Washington Passed the First State-Level Net Neutrality Law, and Now Braces for a Brawl with the FCC

The governor signed the state’s new rules into law Monday, making it the first state to officially restore net neutrality.
Gov. Jay Inslee signs net neutrality protections into law Monday, March 5, 2018 in Olympia. Legislative Support Services photo)

Washington won the race to become the first state to enact net neutrality laws Monday, as Governor Jay Inslee signed a recently-passed bipartisan bill into law. But being the first means Washington may also be the first to face the wrath of the Federal Communications Commission, and may be bracing for a brawl.

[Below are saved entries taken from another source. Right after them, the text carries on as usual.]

Relaxed point defects in ZnAlAsS (R3m)

Each is one defect in a periodic cell, named by the atoms that it adds and removes. Nearby atoms may have rearranged, and its site needn't be the most stable one. Unless it was free, the lattice is the bulk crystal's, which may come from another functional.

Hf in place of one Al atom (Al11As12HfS12Zn12, charge +1), loosely relaxed in r2SCAN:
48
Lattice="-7.8647 2.2703 -6.3558 -1.9662 -7.9462 -6.3558 -9.8309 1.1352 6.3558" pbc="T T T"
Zn -9.84 -5.681 -12.628
Al -9.829 -3.406 -9.594
As -11.799 -4.541 -8.804
As -7.849 -4.533 -8.813
Zn -11.87 -4.493 -6.409
Zn -7.783 -4.501 -6.42
Zn -9.82 -1.137 -6.353
Zn -15.732 -4.535 -6.285
Zn -13.748 -1.134 -6.347
S -9.832 -5.687 -5.749
S -13.768 -5.679 -5.532
S -5.898 -5.676 -5.549
S -15.717 -2.264 -5.534
S -11.787 -2.273 -5.535
S -7.858 -2.278 -5.548
S -9.838 1.125 -5.53
Hf -9.864 -5.699 -3.335
Al -5.868 -5.644 -3.256
Al -7.822 -2.266 -3.254
Al -13.814 -5.663 -3.231
Al -15.71 -2.263 -3.232
Al -11.812 -2.25 -3.234
Al -3.923 -2.268 -3.236
Al -13.752 1.11 -3.234
Al -9.84 1.127 -3.229
Al -5.895 1.136 -3.239
As -7.862 -0.005 -2.451
As -7.791 -6.825 -2.362
As -13.751 -3.405 -2.41
As -5.879 -3.396 -2.406
As -1.976 -3.422 -2.407
As -9.807 -3.34 -2.363
As -15.72 0.004 -2.41
As -11.791 0.002 -2.398
As -3.95 -0.005 -2.407
Zn -7.857 -0.104 -0.056
Zn -13.762 -3.395 0.003
Zn -15.717 -0.001 0.005
Zn -11.806 -0.009 0.012
Zn -3.922 -0.003 0.002
Zn -9.83 -3.418 0.071
S -11.802 -4.542 0.813
S -13.763 -1.137 0.819
S -9.835 -1.141 0.826
S -5.891 -1.138 0.82
S -15.731 2.265 0.812
Al -9.842 -1.19 3.126
As -9.929 1.077 4.005

Hf in place of one Al atom (Al11As12HfS12Zn12, charge -1), relaxed in r2SCAN:
48
Lattice="-7.8647 2.2703 -6.3558 -1.9662 -7.9462 -6.3558 -9.8309 1.1352 6.3558" pbc="T T T"
Zn -9.883 -5.667 -12.61
Al -9.912 -3.479 -9.49
As -7.816 -4.527 -8.843
As -11.818 -4.562 -8.465
Zn -15.867 -4.564 -6.461
Zn -7.608 -4.542 -6.446
Zn -9.812 -1.057 -6.366
S -9.46 -5.832 -5.846
Zn -11.876 -4.562 -5.597
S -15.717 -2.273 -5.586
S -7.854 -2.291 -5.589
S -11.796 -2.075 -5.591
S -5.78 -5.71 -5.49
S -9.848 1.168 -5.469
Hf -10.172 -5.503 -3.588
Al -13.638 -5.641 -3.375
Al -15.685 -2.275 -3.287
Al -11.785 -2.314 -3.323
Al -7.813 -2.266 -3.294
Al -5.861 -5.751 -3.153
Al -3.927 -2.25 -3.224
Al -5.861 1.122 -3.234
Al -13.746 1.195 -3.218
Al -9.859 1.195 -3.137
As -7.99 -6.716 -2.502
As -7.852 -0.013 -2.486
As -13.738 -3.416 -2.423
As -5.885 -3.423 -2.447
As -1.974 -3.44 -2.426
As -15.697 -0.009 -2.443
As -11.812 -0.034 -2.443
As -3.861 0.037 -2.443
As -9.775 -3.301 -2.349
Zn -7.803 -0.129 -0.093
Zn -13.717 -3.424 0.001
Zn -5.899 -3.351 -0.041
Zn -15.725 0.002 -0.023
Zn -11.874 -0.029 -0.049
Zn -3.927 -0.003 -0.031
Zn -9.82 -3.381 0.081
S -12.079 2.178 0.738
S -13.789 -1.174 0.821
S -9.837 -1.105 0.816
S -5.881 -1.149 0.824
S -15.8 2.255 0.813
S -11.779 -4.545 0.875
Al -9.835 -1.204 3.115
As -9.908 1.012 4.042

Hf in place of one Al atom (Al11As12HfS12Zn12, charge -3), relaxed in r2SCAN:
48
Lattice="-7.8647 2.2703 -6.3558 -1.9662 -7.9462 -6.3558 -9.8309 1.1352 6.3558" pbc="T T T"
Al -9.882 -3.471 -9.481
As -7.737 -4.473 -8.889
As -11.819 -4.567 -8.513
Zn -7.399 -4.276 -6.473
Zn -15.863 -4.565 -6.416
Zn -9.851 -1.101 -6.357
S -9.34 -5.372 -6.198
Zn -11.83 -4.727 -5.731
S -15.691 -2.258 -5.643
S -11.79 -2.193 -5.557
S -5.74 -5.695 -5.513
S -7.801 -2.126 -5.511
S -9.847 1.124 -5.431
Hf -9.925 -5.727 -3.972
Al -15.64 -2.226 -3.351
Al -13.727 -5.715 -3.308
Al -11.735 -2.313 -3.276
Al -13.762 1.202 -3.278
Al -5.845 -5.738 -3.177
Al -3.939 -2.279 -3.211
Al -7.886 -2.195 -3.174
Al -9.813 1.139 -3.087
Al -5.977 1.117 -3.13
As -7.938 -6.742 -2.475
As -9.8 -3.505 -2.467
As -13.725 -3.426 -2.465
As -5.912 -3.418 -2.452
As -15.722 0.034 -2.468
As -1.953 -3.426 -2.418
As -11.833 -0.027 -2.445
As -3.94 0.015 -2.42
As -7.892 -0.009 -2.153
Zn -9.906 -3.519 -0.051
Zn -13.671 -3.435 -0.029
Zn -5.818 -3.367 -0.047
Zn -11.917 -0.076 -0.046
Zn -3.911 -0.038 -0.003
Zn -0.09 -0.046 0
Zn -15.712 0.089 -0.033
Zn -8.037 0.067 0.64
S -10.095 -1.347 0.787
S -13.841 -1.183 0.827
S -5.82 -1.178 0.798
S -12.109 2.141 0.785
S -11.818 -4.631 0.883
S -15.821 2.293 0.877
Al -9.841 -1.092 3.049
As -9.859 1.115 3.961

Hf in place of one Al atom (Al11As12HfS12Zn12, charge -2, atomic moments summing to 0.5 μB), loosely relaxed in r2SCAN:
48
Lattice="-7.8647 2.2703 -6.3558 -1.9662 -7.9462 -6.3558 -9.8309 1.1352 6.3558" pbc="T T T"
Zn -9.927 -5.665 -12.627
Al -9.901 -3.466 -9.484
As -7.791 -4.51 -8.862
As -11.806 -4.563 -8.477
Zn -7.542 -4.486 -6.458
Zn -15.888 -4.537 -6.444
Zn -9.835 -1.087 -6.363
S -9.42 -5.774 -6.06
Zn -11.882 -4.61 -5.612
S -15.727 -2.251 -5.597
S -7.847 -2.271 -5.573
S -11.806 -2.109 -5.564
S -5.757 -5.709 -5.494
S -9.866 1.138 -5.445
Hf -10.047 -5.616 -3.785
Al -13.64 -5.653 -3.343
Al -11.757 -2.328 -3.288
Al -7.871 -2.298 -3.262
Al -15.674 -2.246 -3.302
Al -5.839 -5.748 -3.155
Al -3.934 -2.251 -3.212
Al -5.896 1.116 -3.214
Al -13.748 1.192 -3.219
Al -9.853 1.177 -3.117
As -7.949 -6.729 -2.494
As -13.741 -3.407 -2.432
As -9.804 -3.435 -2.375
As -5.893 -3.422 -2.448
As -1.961 -3.423 -2.425
As -15.709 0.015 -2.437
As -11.816 -0.041 -2.43
As -7.868 -0.048 -2.431
As -3.884 0.039 -2.439
Zn -13.697 -3.421 -0.005
Zn -9.867 -3.359 0.041
Zn -5.893 -3.375 -0.039
Zn -7.833 -0.116 0.007
Zn -15.725 0.021 -0.01
Zn -11.871 -0.023 -0.033
Zn -3.921 -0.014 -0.027
S -13.793 -1.17 0.83
S -5.866 -1.166 0.826
S -9.87 -1.101 0.842
S -12.117 2.183 0.764
S -15.82 2.271 0.828
S -11.794 -4.552 0.893
Al -9.832 -1.102 3.15
As -9.872 1.104 4.05

Hf in place of one Al atom (Al11As12HfS12Zn12, atomic moments summing to 0.5 μB), loosely relaxed in r2SCAN:
48
Lattice="-7.8647 2.2703 -6.3558 -1.9662 -7.9462 -6.3558 -9.8309 1.1352 6.3558" pbc="T T T"
Al -9.835 -3.415 -9.587
As -11.802 -4.545 -8.802
As -7.832 -4.517 -8.821
Zn -11.875 -4.506 -6.396
Zn -7.765 -4.496 -6.427
Zn -9.829 -1.135 -6.354
Zn -15.71 -4.565 -6.285
Zn -3.925 -4.536 -6.343
Zn -13.747 -1.129 -6.344
Zn -7.878 2.26 -6.311
S -9.814 -5.67 -5.837
S -13.753 -5.689 -5.5
S -5.893 -5.673 -5.535
S -15.71 -2.269 -5.533
S -11.791 -2.275 -5.525
S -7.856 -2.272 -5.542
S -9.843 1.132 -5.532
Hf -9.839 -5.633 -3.417
Al -13.778 -5.691 -3.185
Al -5.885 -5.655 -3.227
Al -15.688 -2.255 -3.234
Al -11.798 -2.268 -3.214
Al -3.925 -2.266 -3.23
Al -7.818 -2.246 -3.237
Al -9.853 1.125 -3.226
Al -5.902 1.147 -3.236
Al -13.768 1.151 -3.212
As -13.746 -3.412 -2.401
As -5.873 -3.391 -2.405
As -1.984 -3.429 -2.408
As -15.717 0.005 -2.404
As -11.81 0.003 -2.404
As -7.864 0.014 -2.448
As -3.962 -0.002 -2.412
As -7.809 -6.809 -2.343
As -9.79 -3.295 -2.337
Zn -7.873 -0.097 -0.047
Zn -15.715 0.003 0.01
Zn -11.797 -0.003 0.007
Zn -3.936 -0.001 -0.003
Zn -9.832 -3.406 0.08
S -11.798 -4.549 0.822
S -13.757 -1.138 0.822
S -5.901 -1.133 0.83
S -15.74 2.268 0.818
S -9.835 -1.132 0.853
Al -9.844 -1.164 3.168
As -9.888 1.086 3.989

Hf in place of one Al atom (Al11As12HfS12Zn12, charge +1), relaxed in HSE06:
48
Lattice="-7.8647 2.2703 -6.3558 -1.9662 -7.9462 -6.3558 -9.8309 1.1352 6.3558" pbc="T T T"
Zn -9.839 -5.681 -12.624
Al -9.828 -3.408 -9.594
As -11.799 -4.544 -8.807
As -7.848 -4.535 -8.816
Zn -11.876 -4.489 -6.403
Zn -7.778 -4.497 -6.415
Zn -9.82 -1.133 -6.35
Zn -15.73 -4.536 -6.28
Zn -13.749 -1.131 -6.343
S -9.833 -5.681 -5.741
S -13.766 -5.684 -5.529
S -5.895 -5.676 -5.546
S -15.717 -2.266 -5.533
S -11.789 -2.268 -5.53
S -7.859 -2.275 -5.547
S -9.838 1.126 -5.528
Hf -9.87 -5.702 -3.346
Al -5.872 -5.646 -3.258
Al -7.823 -2.268 -3.258
Al -13.811 -5.662 -3.236
Al -15.711 -2.263 -3.236
Al -11.806 -2.259 -3.235
Al -3.923 -2.269 -3.239
Al -13.755 1.117 -3.236
Al -9.845 1.123 -3.233
Al -5.897 1.133 -3.239
As -7.865 -0.006 -2.451
As -7.801 -6.818 -2.367
As -13.751 -3.404 -2.414
As -9.802 -3.353 -2.366
As -5.88 -3.398 -2.41
As -1.974 -3.422 -2.413
As -15.719 0.005 -2.414
As -11.798 -0.004 -2.41
As -3.947 -0.005 -2.414
Zn -13.757 -3.395 0.009
Zn -7.857 -0.103 -0.048
Zn -15.716 -0.001 0.01
Zn -11.805 -0.009 0.01
Zn -3.921 -0.001 0.005
Zn -9.827 -3.415 0.076
S -11.801 -4.542 0.82
S -13.763 -1.136 0.821
S -9.836 -1.14 0.827
S -5.89 -1.135 0.826
S -15.731 2.266 0.819
Al -9.84 -1.188 3.121
As -9.925 1.078 4

Hf in place of one Al atom (Al11As12HfS12Zn12, atomic moments summing to 0.5 μB), relaxed in HSE06:
48
Lattice="-7.8647 2.2703 -6.3558 -1.9662 -7.9462 -6.3558 -9.8309 1.1352 6.3558" pbc="T T T"
Al -9.832 -3.424 -9.595
As -11.795 -4.555 -8.806
As -7.83 -4.524 -8.829
Zn -11.877 -4.508 -6.394
Zn -7.773 -4.498 -6.425
Zn -9.828 -1.142 -6.355
Zn -15.717 -4.552 -6.291
Zn -3.923 -4.536 -6.342
Zn -13.746 -1.131 -6.341
Zn -5.887 -1.135 -6.341
Zn -7.878 2.26 -6.315
S -9.818 -5.675 -5.826
S -13.762 -5.691 -5.503
S -5.895 -5.676 -5.539
S -15.713 -2.266 -5.532
S -11.792 -2.278 -5.519
S -7.86 -2.277 -5.539
S -9.845 1.123 -5.531
Hf -9.83 -5.669 -3.424
Al -13.785 -5.691 -3.194
Al -5.875 -5.662 -3.237
Al -15.69 -2.252 -3.238
Al -11.791 -2.29 -3.214
Al -7.833 -2.262 -3.238
Al -3.93 -2.273 -3.233
Al -13.774 1.147 -3.214
Al -9.86 1.114 -3.232
Al -5.911 1.138 -3.241
As -7.872 0.003 -2.451
As -7.799 -6.81 -2.355
As -13.751 -3.415 -2.407
As -5.879 -3.4 -2.412
As -1.984 -3.436 -2.42
As -15.726 0.009 -2.407
As -11.818 -0.015 -2.418
As -3.965 -0.006 -2.421
As -9.792 -3.343 -2.35
Zn -7.871 -0.095 -0.04
Zn -11.796 -0.003 0.005
Zn -3.932 -0.004 0
Zn -9.83 -3.395 0.071
S -11.8 -4.552 0.822
S -13.76 -1.136 0.826
S -5.898 -1.135 0.836
S -15.738 2.269 0.821
S -9.84 -1.132 0.854
Al -9.85 -1.153 3.162
As -9.887 1.098 3.979

Hf in place of one Al atom (Al11As12HfS12Zn12, charge -1), loosely relaxed in HSE06:
48
Lattice="-7.8647 2.2703 -6.3558 -1.9662 -7.9462 -6.3558 -9.8309 1.1352 6.3558" pbc="T T T"
Zn -9.879 -5.67 -12.602
Al -9.92 -3.477 -9.491
As -7.822 -4.522 -8.852
As -11.819 -4.565 -8.461
Zn -15.87 -4.558 -6.453
Zn -7.603 -4.541 -6.449
Zn -9.811 -1.062 -6.367
S -9.465 -5.823 -5.85
Zn -11.882 -4.558 -5.598
S -15.718 -2.274 -5.588
S -7.857 -2.296 -5.595
S -11.791 -2.078 -5.585
S -5.777 -5.715 -5.491
S -9.851 1.164 -5.473
Hf -10.159 -5.509 -3.6
Al -13.65 -5.648 -3.373
Al -15.686 -2.273 -3.295
Al -11.783 -2.307 -3.321
Al -7.809 -2.26 -3.304
Al -5.852 -5.749 -3.16
Al -3.93 -2.248 -3.226
Al -5.86 1.121 -3.228
Al -13.749 1.193 -3.214
Al -9.859 1.201 -3.148
As -7.983 -6.712 -2.502
As -7.856 -0.009 -2.486
As -13.736 -3.418 -2.428
As -5.886 -3.422 -2.446
As -1.975 -3.436 -2.433
As -9.769 -3.297 -2.35
As -15.702 -0.009 -2.44
As -11.807 -0.031 -2.449
As -3.858 0.037 -2.445
Zn -7.801 -0.129 -0.085
Zn -13.713 -3.425 0.007
Zn -5.897 -3.358 -0.032
Zn -15.724 -0.004 -0.012
Zn -11.87 -0.022 -0.047
Zn -3.93 -0.005 -0.027
Zn -9.823 -3.387 0.087
S -12.077 2.185 0.739
S -13.785 -1.172 0.825
S -5.881 -1.152 0.835
S -9.841 -1.106 0.807
S -15.799 2.251 0.826
S -11.781 -4.547 0.885
Al -9.838 -1.208 3.102
As -9.914 1.009 4.04

Hf in place of one Al atom (Al11As12HfS12Zn12, charge -3), loosely relaxed in HSE06:
48
Lattice="-7.8647 2.2703 -6.3558 -1.9662 -7.9462 -6.3558 -9.8309 1.1352 6.3558" pbc="T T T"
Al -9.89 -3.466 -9.474
As -7.747 -4.477 -8.886
As -11.819 -4.573 -8.503
Zn -7.392 -4.275 -6.465
Zn -15.867 -4.559 -6.407
Zn -9.848 -1.108 -6.352
S -9.341 -5.378 -6.206
Zn -11.839 -4.734 -5.724
S -15.695 -2.257 -5.641
S -11.795 -2.198 -5.563
S -5.731 -5.699 -5.511
S -7.795 -2.122 -5.51
S -9.845 1.12 -5.436
Hf -9.876 -5.704 -3.978
Al -15.646 -2.227 -3.355
Al -13.728 -5.716 -3.316
Al -11.742 -2.313 -3.286
Al -13.768 1.195 -3.289
Al -5.837 -5.734 -3.181
Al -3.936 -2.278 -3.219
Al -7.882 -2.187 -3.179
Al -9.817 1.139 -3.096
Al -5.976 1.109 -3.119
As -7.927 -6.749 -2.471
As -9.8 -3.497 -2.467
As -13.728 -3.428 -2.469
As -5.909 -3.413 -2.457
As -15.728 0.034 -2.47
As -1.952 -3.418 -2.419
As -11.835 -0.027 -2.449
As -3.932 0.011 -2.421
As -7.899 -0.003 -2.143
Zn -9.906 -3.522 -0.046
Zn -13.663 -3.438 -0.024
Zn -5.824 -3.369 -0.046
Zn -11.92 -0.077 -0.044
Zn -0.089 -0.051 -0.005
Zn -3.912 -0.038 0.002
Zn -15.709 0.102 -0.026
Zn -8.045 0.058 0.646
S -10.103 -1.351 0.786
S -13.85 -1.186 0.826
S -5.827 -1.177 0.791
S -12.118 2.136 0.783
S -11.816 -4.641 0.895
S -15.826 2.303 0.895
Al -9.844 -1.09 3.042
As -9.845 1.125 3.942

Hf in place of one Al atom (Al11As12HfS12Zn12, charge -2, atomic moments summing to 0.5 μB), loosely relaxed in HSE06:
48
Lattice="-7.8647 2.2703 -6.3558 -1.9662 -7.9462 -6.3558 -9.8309 1.1352 6.3558" pbc="T T T"
Zn -9.927 -5.662 -12.628
Al -9.909 -3.465 -9.481
As -7.798 -4.509 -8.867
As -11.806 -4.568 -8.465
Zn -7.537 -4.482 -6.457
Zn -15.892 -4.539 -6.431
Zn -9.83 -1.086 -6.362
S -9.421 -5.772 -6.074
Zn -11.888 -4.604 -5.613
S -15.726 -2.253 -5.601
S -7.844 -2.27 -5.576
S -11.804 -2.104 -5.564
S -5.753 -5.712 -5.495
S -9.867 1.139 -5.449
Hf -10.013 -5.624 -3.804
Al -13.664 -5.66 -3.337
Al -11.757 -2.321 -3.292
Al -7.871 -2.301 -3.27
Al -15.676 -2.247 -3.309
Al -5.828 -5.746 -3.161
Al -3.934 -2.254 -3.217
Al -5.897 1.111 -3.204
Al -13.753 1.185 -3.214
Al -9.854 1.182 -3.126
As -7.938 -6.732 -2.486
As -13.74 -3.408 -2.438
As -9.805 -3.441 -2.381
As -5.892 -3.421 -2.449
As -1.962 -3.42 -2.429
As -15.719 0.014 -2.437
As -11.811 -0.039 -2.43
As -7.874 -0.049 -2.44
As -3.884 0.031 -2.434
Zn -13.692 -3.423 -0.002
Zn -9.866 -3.362 0.043
Zn -5.892 -3.372 -0.033
Zn -7.83 -0.119 0.001
Zn -15.723 0.026 -0.003
Zn -11.868 -0.018 -0.026
Zn -3.927 -0.015 -0.017
S -13.795 -1.168 0.832
S -5.871 -1.164 0.839
S -9.866 -1.1 0.834
S -12.116 2.185 0.771
S -15.83 2.273 0.846
S -11.791 -4.551 0.904
Al -9.837 -1.101 3.139
As -9.87 1.113 4.037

Ever since the FCC scrapped national net neutrality protections last year, dozens of states have started considering legislation to establish their own local protections, and Washington is the first. Its new laws, which go into effect on June 6, enforce transparency from ISPs and prohibit blocking, throttling, or prioritizing content online.


But the FCC made it clear in its official deregulation that states could not supercede the agency’s decision by creating local laws. This means, according to the FCC, Washington had no authority to pass the law it just did—the state did it anyway, and the ball is now in the FCC’s court over whether or not to challenge the laws under federal review.

Private companies could also challenge the laws in court if they want to, and either route would set up a precedent for other states considering similar laws.

Other state governments, such as Colorado, are trying to find loopholes to enforce net neutrality without creating new state laws in order to survive the federal preemption. The state could, for example, require ISPs to follow net neutrality as a condition of contracts to use public right of ways for infrastructure or if the ISP has the state as a customer. This was the case for executive orders passed by the governors of New York and Montana, imposing net neutrality requirements on ISPs that had contracts with the state. The trouble is that rules like these wouldn’t cover all customers in the state and would still leave room for ISPs to avoid net neutrality.

Still other states have filed lawsuits, hoping to legally reverse the FCC’s decision in order to restore net neutrality nationwide, rather than creating a patchwork of protection state-by-state.

The only thing that’s certain in this fight at this point is that it’s far from over.